Women often use "could you?" indirectly to imply "would you?" As I mentioned before, indirect requests are a turnoff. When used occasionally they certainly may go unnoticed, but persistently using can and could begins to irritate men...
...If a woman doesn't understand how certain language can affect men, she will get even more snarled. She becomes afraid to ask and starts saying "Could you..." because she thinks she is being more polite. Though this works well on Venus, it doesn't work at all on Mars.
On Mars it would be an insult to ask a man "Can you empty the trash?" Of course he can empty the trash! The question is not can he empty the trash but will he empty the trash. After he has been insulted, he may say no just because you have irritated him.
What Men Want to Be Asked
When I explain this distinction between the c words and the w words in my seminars, women tend to think I am making a big deal over nothing. To women there is not much difference -- in fact, "could you?" may even seem more polite than "would you?" But to many men it is a big difference. Because this distinction is so important, I'm including comments by seventeen different men who attended my seminars...
(see First Edition pages 252 - 255; pages 284 - 287 in 2004 paperback edition)
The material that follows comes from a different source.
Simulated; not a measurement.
{"step": "cyclo[C(CHCH2)CHCHCHCH]* → cyclo[C(CHCH)CHCHCHCH]* + H*", "face": "Rh(111)", "about": "Part of a network of reactions for the thermal atomic layer deposition of Rh on itself. The slab was cut from the crystal at rev-vdW-DF2's lattice (a = 3.811 Å), and is 6.6 Å thick, with its lowest 50% of atoms held. In rev-vdW-DF2's tests of this slab with Cl, CO and an adatom, a finer k-mesh than the energies' moved an energy of adsorption by up to 0.01 eV (0.6%), a wider cell (where the site was the same) by 0.04 eV (2.1%), and more held layers by 0.06 eV (3.0%), where the percentages are of those energies' mean size. The clean slab has no moment in rev-vdW-DF2, but r²SCAN+rVV10 has a magnetic state that is 3 meV an atom lower, which isn't used.", "method": "Plane-wave PAW DFT in our DFT code. rev-vdW-DF2 made the structures and vibrations, from starts that learned potentials proposed, and r²SCAN+rVV10, optB88-vdW and RPBE are single points on those structures. optB88-vdW is close kin to rev-vdW-DF2, so their agreement shows little, and RPBE has no dispersion, so it binds large fragments too weakly. A star marks what is adsorbed. Each fragment is alone in its cell on a clean face, where a film that grows is crowded and rough. Energies are electronic, with no zero-point energy unless they say so. The slab is Rh64, with its lowest 32 atoms held, in a cell of 1.01 nm² by 22.5 Å, with a dipole correction. Its k-mesh is 2×2 shifted for structures and 3×3 shifted for energies, which are extrapolated from a Gaussian smearing of 0.2 eV. Each energy had a search for lower electronic states. rev-vdW-DF2's also tested for a magnet, and the other methods have spin only where it found one. Reactants and products are each at their lowest found, and apart, from runs that aren't among those timed here. Atoms count as bonded within 1.22 times the sum of their covalent radii plus 0.1 Å, and hollows of different stacking aren't told apart.", "search": "The learned potential PET-MAD began 18 scans and 40 guesses with the bonds half made, and refined the lowest, which it also tried at 24 other places. Another learned potential climbed from 32 copies of the lowest tops. DFT tried 1 of the lowest paths, and a lower one may exist. Moves between sites and conformers are taken to be faster than the step. One calculator jumped between all these structures, which is the likely cause of any warning on its trajectory's energy.", "known_errors": ["Against 15 barriers of small molecules on Ru, Rh, Ir and NiAl, derived from measurements (three are those of functionals that match molecular beams, one of them RPBE), the mean absolute error was 0.41 eV (46% of the mean size) in rev-vdW-DF2, 0.50 (55%) in r²SCAN+rVV10, 0.35 (39%) in optB88-vdW and 0.16 (18%) in RPBE. On average rev-vdW-DF2 put the 7 from the gas 0.56 eV (77%) too low, the 5 splittings on the surface 0.29 eV (31%) too low and the 3 recombinations 0.28 eV (22%) too high. In rev-vdW-DF2, 29 differences between them of over 0.2 eV (0.87 on average) were 58% off, and 86% had the right sign. So rev-vdW-DF2 missed our pass mark (0.2 eV and 25%, with differences under 50% off and 85% right in sign). RPBE met it. Trends between faces are barely tested. No measured case had a halogen, a precursor or a large ligand, or was on Mo or a silicide.", "A random 162 steps were searched again on PET-MAD alone, about three times as hard and from another seed. In rev-vdW-DF2 its top was over 0.1 eV lower (about 14% of a typical barrier) in 24, and that much higher in 11. Only 10 of the lower ones were converged saddles that lead to the products, and those were at most 0.5 eV lower.", "As a test of the program alone, VASP made r²SCAN+rVV10 single points on the same structures for 83 steps of smaller fragments without spin. Its barriers differed from our DFT code's by a mean 0.003 eV (0.5% of their mean size), and by at most 0.01."], "outcome": "The top is a saddle that was converged on DFT's forces, with a negative curvature along its mode. DFT relaxations from its two sides gave the structures before and after it.", "top_above_the_reactants_eV": {"rev-vdW-DF2": 0.54, "r²SCAN+rVV10": 0.51, "optB88-vdW": 0.64, "RPBE": 0.66, "range": "0.15 eV, 26% of their mean size (0.13 eV without RPBE)"}, "reaction_energy_eV": {"rev-vdW-DF2": 0.0, "r²SCAN+rVV10": -0.07, "optB88-vdW": 0.11, "RPBE": 0.12, "range": "0.19 eV, of values near zero (0.18 eV without RPBE)", "signs": "differ"}, "rates": {"about": "By transition-state theory, at kT/h over the highest in free energy of the top and the two sides, with no tunnelling, diffusion or count of equivalent paths. Where two fragments meet, a constant is per site, and is to be multiplied by both coverages. The adsorbate's atoms vibrate harmonically on a rigid slab, with imaginary modes and those under 50 cm⁻¹ raised to that, which understates the entropy of what is loosely bound.", "°C": [200, 300, 400], "forward": {"rev-vdW-DF2_zero_point_change_to_the_top_eV": -0.17, "rev-vdW-DF2_prefactor_over_the_top_at_300_°C_per_s": "5.0e+12", "log10_rate_constant_per_s": {"rev-vdW-DF2": [8.7, 9.5, 10.0], "r²SCAN+rVV10": [9.0, 9.7, 10.2], "optB88-vdW": [7.6, 8.5, 9.2], "RPBE": [7.4, 8.4, 9.1], "range": [1.6, 1.3, 1.1], "range_without_RPBE": [1.4, 1.2, 1.0]}}, "backward": {"rev-vdW-DF2_zero_point_change_to_the_top_eV": 0.0, "rev-vdW-DF2_prefactor_over_the_top_at_300_°C_per_s": "1.0e+13", "log10_rate_constant_per_s": {"rev-vdW-DF2": [7.2, 8.3, 9.0], "r²SCAN+rVV10": [6.8, 7.9, 8.7], "optB88-vdW": [7.2, 8.3, 9.0], "RPBE": [7.2, 8.2, 9.0], "range": [0.4, 0.4, 0.3], "range_without_RPBE": [0.4, 0.4, 0.3]}}}, "in_rev-vdW-DF2": {"apart": {"cyclo[C(CHCH2)CHCHCHCH]*": "C to 1 Rh (×7)", "cyclo[C(CHCH)CHCHCHCH]*": "C to 2 Rh; C to 1 Rh (×6)", "H*": "H to 3 Rh"}, "along_the_path": {"before": {"eV_against_the_top_on_the_structures_mesh": -0.53, "parting_C1–H3_Å": 1.09, "bonded": "C to 1 Rh (×7)"}, "top": {"eV_against_the_top_on_the_structures_mesh": 0.0, "parting_C1–H3_Å": 1.61, "bonded": "C to 2 Rh; H to 1 Rh; C to 1 Rh (×6)"}, "after": {"eV_against_the_top_on_the_structures_mesh": -0.52, "parting_C1–H3_Å": 2.99, "bonded": "C to 2 Rh; H to 3 Rh; C to 1 Rh (×6)"}}, "at_the_top": {"bonds_to_the_slab_Å": {"C1–Rh(s)": [2.04, 2.19], "H3–Rh(s)": [1.62], "C4–Rh(s)": [2.14], "C6–Rh(s)": [2.35], "C7–Rh(s)": [2.12], "C9–Rh(s)": [2.2], "C11–Rh(s)": [2.22], "C13–Rh(s)": [2.13]}, "own_bonds_Å": {"C1–C4": 1.44, "C4–C6": 1.46, "C6–C7": 1.48, "C7–C9": 1.47, "C9–C11": 1.44, "C6–C13": 1.45, "C11–C13": 1.48}, "bader_charge_e": -0.33, "bader_charges_e": {"C1": -0.22, "C4": -0.06, "C6": -0.06, "C7": -0.09, "C9": -0.08, "C11": -0.09, "C13": -0.09}, "work_function_eV": {"clean": 5.43, "with_it": 4.3}, "d_band_centre_of_the_bonded_atoms_when_clean_eV": -1.77, "largest_move_of_a_slab_atom_Å": 0.2, "wavenumbers_cm-1": "795i 108 132 179 288 318 355 376 421 449 504 522 580 604 678 754 756 772 788 812 863 875 892 952 960 1029 1056 1112 1188 1194 1253 1286 1316 1351 1407 1855 2918 3006 3044 3072 3086 3098", "structure_Å": "C1 0.00 0.00 1.70; H2 0.10 -0.96 2.23; H3 1.50 0.59 1.78; C4 -1.06 0.85 2.16; H5 -1.81 0.39 2.82; C6 -1.11 2.30 2.07; C7 -2.39 3.04 2.11; H8 -3.26 2.62 2.63; C9 -2.05 4.47 2.21; H10 -2.74 5.20 2.64; C11 -0.62 4.61 2.20; H12 -0.08 5.46 2.62; C13 -0.03 3.26 2.11; H14 0.96 3.03 2.53; Rh(s) -1.45 0.39 0.11; Rh(s) 1.31 0.42 0.18; Rh(s) -0.05 2.79 0.04; Rh(s) -2.81 2.77 0.05; Rh(s) -1.42 5.10 0.20"}}, "run_times": ["a search for a fragment's poses with the learned potential PET-MAD (78 atoms): 491 s on 16 vCPUs (AMD EPYC).", "a search for a step's saddles with the learned potential PET-MAD (78 atoms): 733 s on 16 vCPUs (AMD EPYC).", "rev-vdW-DF2 search for a saddle and its ends in our DFT code, with the learned potential PET-MAD choosing the steps (78 atoms): 331 s on 16 vCPUs (AMD EPYC).", "rev-vdW-DF2 relaxation of a slab in our DFT code (64 atoms): 27 s on 16 vCPUs (AMD EPYC).", "rev-vdW-DF2 single point on a slab in our DFT code, with a search for lower electronic states, 3 runs (64 to 78 atoms): 21 to 544 s each on 16 vCPUs (AMD EPYC, Intel Xeon).", "r²SCAN+rVV10 single point on a slab in our DFT code, with a search for lower electronic states, 2 runs (64 to 78 atoms): 103 to 131 s each on 16 vCPUs (AMD EPYC).", "optB88-vdW single point on a slab in our DFT code, with a search for lower electronic states, 2 runs (64 to 78 atoms): 43 to 108 s each on 16 vCPUs (AMD EPYC, Intel Xeon).", "RPBE single point on a slab in our DFT code, with a search for lower electronic states, 2 runs (64 to 78 atoms): 26 to 41 s each on 16 vCPUs (AMD EPYC).", "searches for saddles and their ends with a learned potential, and not DFT (78 atoms): 6 s on one shared H100.", "rev-vdW-DF2 force constants of an adsorbate by finite differences in our DFT code, 3 runs (78 atoms): 357 to 1,350 s each on 16 vCPUs (AMD EPYC, Intel Xeon)."]}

...One way women are sure to relate to the significant difference between would and could is to reflect for a moment on this romantic scene. Imagine a man proposing marriage to a woman. His heart is full, like the moon rising above. Kneeling before her, he reaches out to hold her hands. Then he gazes up into her eyes and gently says, "Could you marry me?"
Immediately the romance is gone. Using the c word appears weak and unworthy. In that moment, he reeks of insecurity and low self-esteem. If instead he said "Would you marry me?" then both his strength and vulnerability are present. That is the way to propose.
Similarly, a man requires that a woman propose her requests in this manner. Use the w words. The c words sound too untrusting, indirect, and manipulative.
When she says "Could you empty the trash?" the message he receives is "If you can empty it then you should do it. I would do it for you!" From his point of view he feels it is obvious that he can do it. In neglecting to ask for his support he feels she is manipulating him or taking him for granted. He doesn't feel trusted to be there for her if he can.
I remember one woman in a seminar explaining the difference in Venusian terms. She said, "At first I couldn't feel the difference between these two ways of asking. But then I turned it around. If feels very different to me when he says 'No, I can't do it' versus 'No, I will not do it.' The 'I will not do it' is a personal rejection. If he says 'I can't do it' then it is no reflection on me, it is just that he can't do it."